_Your goal_: Where a line in the material beneath contains "record", count it. Give the number only.

_Data shown_:

Crystal record: ZnZr3 (Pmmn)

This crystal was modelled from MgZr3 (Pmmn) by replacing Mg by Zn.

Our DFT code relaxed the cell in r2SCAN, with our DFT code's soft PAW datasets, plane waves to 500 eV, Gaussian smearing of 0.1 eV. That geometry also served for the hybrid HSE06 (our DFT code). A copy was also relaxed with PBEsol (our DFT code) and the machine-learned potential SevenNet-l3i5.

Computing times, on virtual CPUs of a shared AMD EPYC server
Method | k-points | One run
r2SCAN (our DFT code) | 7×6×7 | 72 s on 1 CPU
PBEsol (our DFT code) | 7×6×7 | 45 s on 1 CPU
MS-PBEl (VASP) | 7×6×7 | not given
SCAN (VASP) | 7×6×7 | not given
HSE06 (our DFT code) | 6×5×6 | 71 s on 4 CPUs
SevenNet-l3i5 | n/a | under 1 s on 1 CPU
One run is the wall time to compute the 8-atom cell from scratch, at fixed geometry with those k-points, plus any analysis of its bands, orbitals and charges, which differs between methods.

HSE06 tends to make a metal's bands too wide and its moments too large, so a GGA is often nearer to measurement. The density of states is a broadened average over interpolated bands, and can be 20% or more from the value at the Fermi level itself.

The crystal is orthorhombic (Pmmn). Its primitive cell in extended XYZ format, in Å:
8
Lattice="5.0828 0 0 0 5.9968 0 0 0 5.4473" pbc="T T T"
Zn 2.541 2.998 0.898
Zn 0 0 4.549
Zr 2.541 0 0.741
Zr 0 2.998 4.707
Zr 2.541 4.507 3.561
Zr 0 4.488 1.886
Zr 2.541 1.49 3.561
Zr 0 1.508 1.886

At 0 K, PBEsol finds an imaginary vibration in a supercell of 64 atoms, which may only come from too few k-points.

Formation energy (eV/atom): r2SCAN gives −0.093, PBEsol gives −0.102, SevenNet-l3i5 gives −0.098
Volume per atom (Å³): r2SCAN gives 20.75, PBEsol gives 19.99, SevenNet-l3i5 gives 20.93
Density of states at E_F (states/eV per atom): r2SCAN gives 0.91, HSE06 gives 0.72, PBEsol gives 0.96

It has no band gap in r2SCAN, and the states at the Fermi level are mainly Zr d. It has none in HSE06 either.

Computed properties of CrFeRh4Ge2 (R-3m)

The starting structure is that of MnRh2Ge (Fm-3m), with Mn replaced by equal parts of Cr and Fe in one ordered arrangement.

VASP relaxed the cell in PBEsol, with PBE PAW potentials (Cr_pv, Fe, Ge_d, Rh_pv), a 500 eV cutoff, Gaussian smearing of 0.1 eV. That geometry also served for r2SCAN (VASP) and PW91 (GPAW). A copy was also relaxed with the machine-learned potential PET-OMat-S.

Computing times, on virtual CPUs of a shared server
Method | k-points | One run
PBEsol (VASP) | 10×10×10 | not given
PW91 (GPAW) | 10×10×10 | 7 min on 8 CPUs
r2SCAN (VASP) | 10×10×10 | not given
PET-OMat-S | n/a | under 1 s on 1 CPU
One run is the wall time to compute the 8-atom cell from scratch, at fixed geometry with those k-points, plus any analysis of its bands, orbitals and charges, which differs between methods.

A machine-learned potential finds that this structure, once disturbed, distorts and gains at least 42 meV per atom. The density of states is a broadened average over interpolated bands, and can be 20% or more from the value at the Fermi level itself. The spins were started parallel, and another order may lie lower.

The crystal is trigonal (R-3m). Its primitive cell in fractional coordinates:
a, b, c = 4.246, 4.246, 7.293 Å; α, β, γ = 90°, 106.93°, 120°
Cr 0 0.5 0.5
Fe 0 0 0
Ge 0.4965 0.2483 0.7448
Ge 0.5035 0.7517 0.2552
Rh 0.2565 0.6282 0.8847
Rh 0.7435 0.3718 0.1153
Rh 0.2469 0.1234 0.3703
Rh 0.7531 0.8766 0.6297

At 0 K, PET-OMat-S finds it unstable against strain.

Property | Method and value
Formation energy (eV/atom) | PBEsol gives −0.267, PET-OMat-S gives −0.271
Spin moment per atom (μB) | PBEsol gives 0.96, r2SCAN gives 1.14, PW91 gives 0.96
Volume per atom (Å³) | PBEsol gives 13.41, PET-OMat-S gives 13.95
Density of states at E_F (states/eV per atom) | PBEsol gives 1.00, r2SCAN gives 0.70, PW91 gives 0.90

It has no band gap in PBEsol, and the states at the Fermi level are mainly Rh d and Fe d.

Crystal record: RbFeTiO4 (Imm2)

The starting structure is that of CsAlTiO4 (Imm2), with Al replaced by Fe, and Cs replaced by Rb.

VASP relaxed the atoms and the lattice in PBE+U, with PBE PAW potentials (O, Ti_pv, Fe_pv, Rb_sv), a 520 eV cutoff, Gaussian smearing of 0.05 eV, U = 5.3 eV on Fe d and 3×3×3 k-points along the computed cell's own vectors. r2SCAN was run once at that geometry, with no U, from the same starting spins. The spins are collinear and spin–orbit coupling is left out, so no moment has an orbital part. An atom's moment is the part within a sphere round it, so the atoms' moments needn't add up to the cell's. In a test, such moments on V to Ni lay typically 0.2 to 0.4 μB from measured ordered moments. In a test, a search of spin orders like the one below ended with antiparallel spins for three in four known antiferromagnets, and with parallel ones for seven in eight ferromagnets.

Computing times, on virtual CPUs of a shared server
Method | k-points | Work | Runs | Total CPU time
PBE+U (VASP) | 3×3×3 | 1 cell of 28 atoms, relaxed | 11 | 8.2 h
r2SCAN (VASP) | 3×3×3 | 1 cell of 28 atoms, fixed geometry | 1 | 2.6 h
A total includes any relaxation, mostly from another method's geometry, and further runs for band edges, spin states, other properties or references, whose cells and meshes can differ.

A machine-learned potential finds that the relaxed structure, once disturbed, distorts and gains about 12 meV per atom or more. The PBE+U formation energy is against the pure elements, each relaxed by the same method but with no U on Fe. It includes the fitted corrections of Wang et al. (2021) that the Materials Project uses: −0.687 eV for each O and −2.256 eV for each Fe. In a test on known compounds, such values lay typically 0.05 eV per atom from measured enthalpies, and over 0.18 in one case of ten. It doesn't show whether the crystal is stable against other compounds.

The crystal is orthorhombic (Imm2). Its 28-atom cell in POSCAR format:
RbFeTiO4
1.0
2.9597 -4.5104 -5.194
-2.9597 -4.5104 5.194
-8.8791 -4.5104 -5.194
O Ti Fe Rb
16 4 4 4
Direct
0.22 0.4549 0.7539
0.9682 0.4549 0.0056
0.7913 0.0262 0.7539
0.5395 0.0262 0.0056
0.5373 0.283 0.7514
0.9656 0.7113 0.7514
0.3288 0.8424 0.8288
0.6418 0.7163 0.6418
0.72 0.4549 0.2539
0.4682 0.4549 0.5056
0.2913 0.0262 0.2539
0.0395 0.0262 0.5056
0.0373 0.283 0.2514
0.4656 0.7113 0.2514
0.8288 0.8424 0.3288
0.1418 0.7163 0.1418
0.8613 0.8668 0.6648
0.4684 0.4739 0.6648
0.3613 0.8668 0.1648
0.9684 0.4739 0.1648
0.5367 0.0325 0.8347
0.1328 0.6286 0.8347
0.0367 0.0325 0.3347
0.6328 0.6286 0.3347
0.0449 0.4103 0.5449
0.9635 0.0729 0.9635
0.5449 0.4103 0.0449
0.4635 0.0729 0.4635

Spin moments in μB, in the same order of atoms:
PBE+U: −0.09 −0.09 0.09 0.09 0.10 −0.10 0.00 0.00 0.09 0.09 −0.09 −0.09 −0.10 0.10 0.00 0.00 −0.04 0.04 0.04 −0.04 4.18 −4.18 −4.18 4.18 0.00 0.00 0.00 0.00
r2SCAN: −0.12 −0.13 0.12 0.13 0.13 −0.13 0.00 0.00 0.12 0.13 −0.12 −0.13 −0.13 0.13 0.00 0.00 −0.04 0.04 0.04 −0.04 3.94 −3.94 −3.94 3.94 0.00 0.00 0.00 0.00

Property | Method and value
Net spin moment of the 28-atom cell | PBE+U gives 0.00 μB, r2SCAN gives 0.00 μB
Formation energy | PBE+U gives −2.568 eV/atom
Volume | PBE+U gives 19.81 Å³ per atom

In PBE+U the state given has antiparallel spins that cancel, and a gap at the computed k-points. Its spins started with sizes of 5 μB on Fe. The cell was doubled to hold this order. The crystal was first relaxed from a start with parallel spins, and two other patterns of signs were then tried at that geometry. The lower lay 112 meV per atom of Fe below the first state, so it was relaxed in its turn and is the one given. The first had parallel spins, with a net moment of 20.00 μB for this cell. An order that wasn't tried may lie lower. The relaxation kept the symmetry of the atoms and their starting spins. Any distortions of under 0.02 Å were then averaged out.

_Answer space_: 2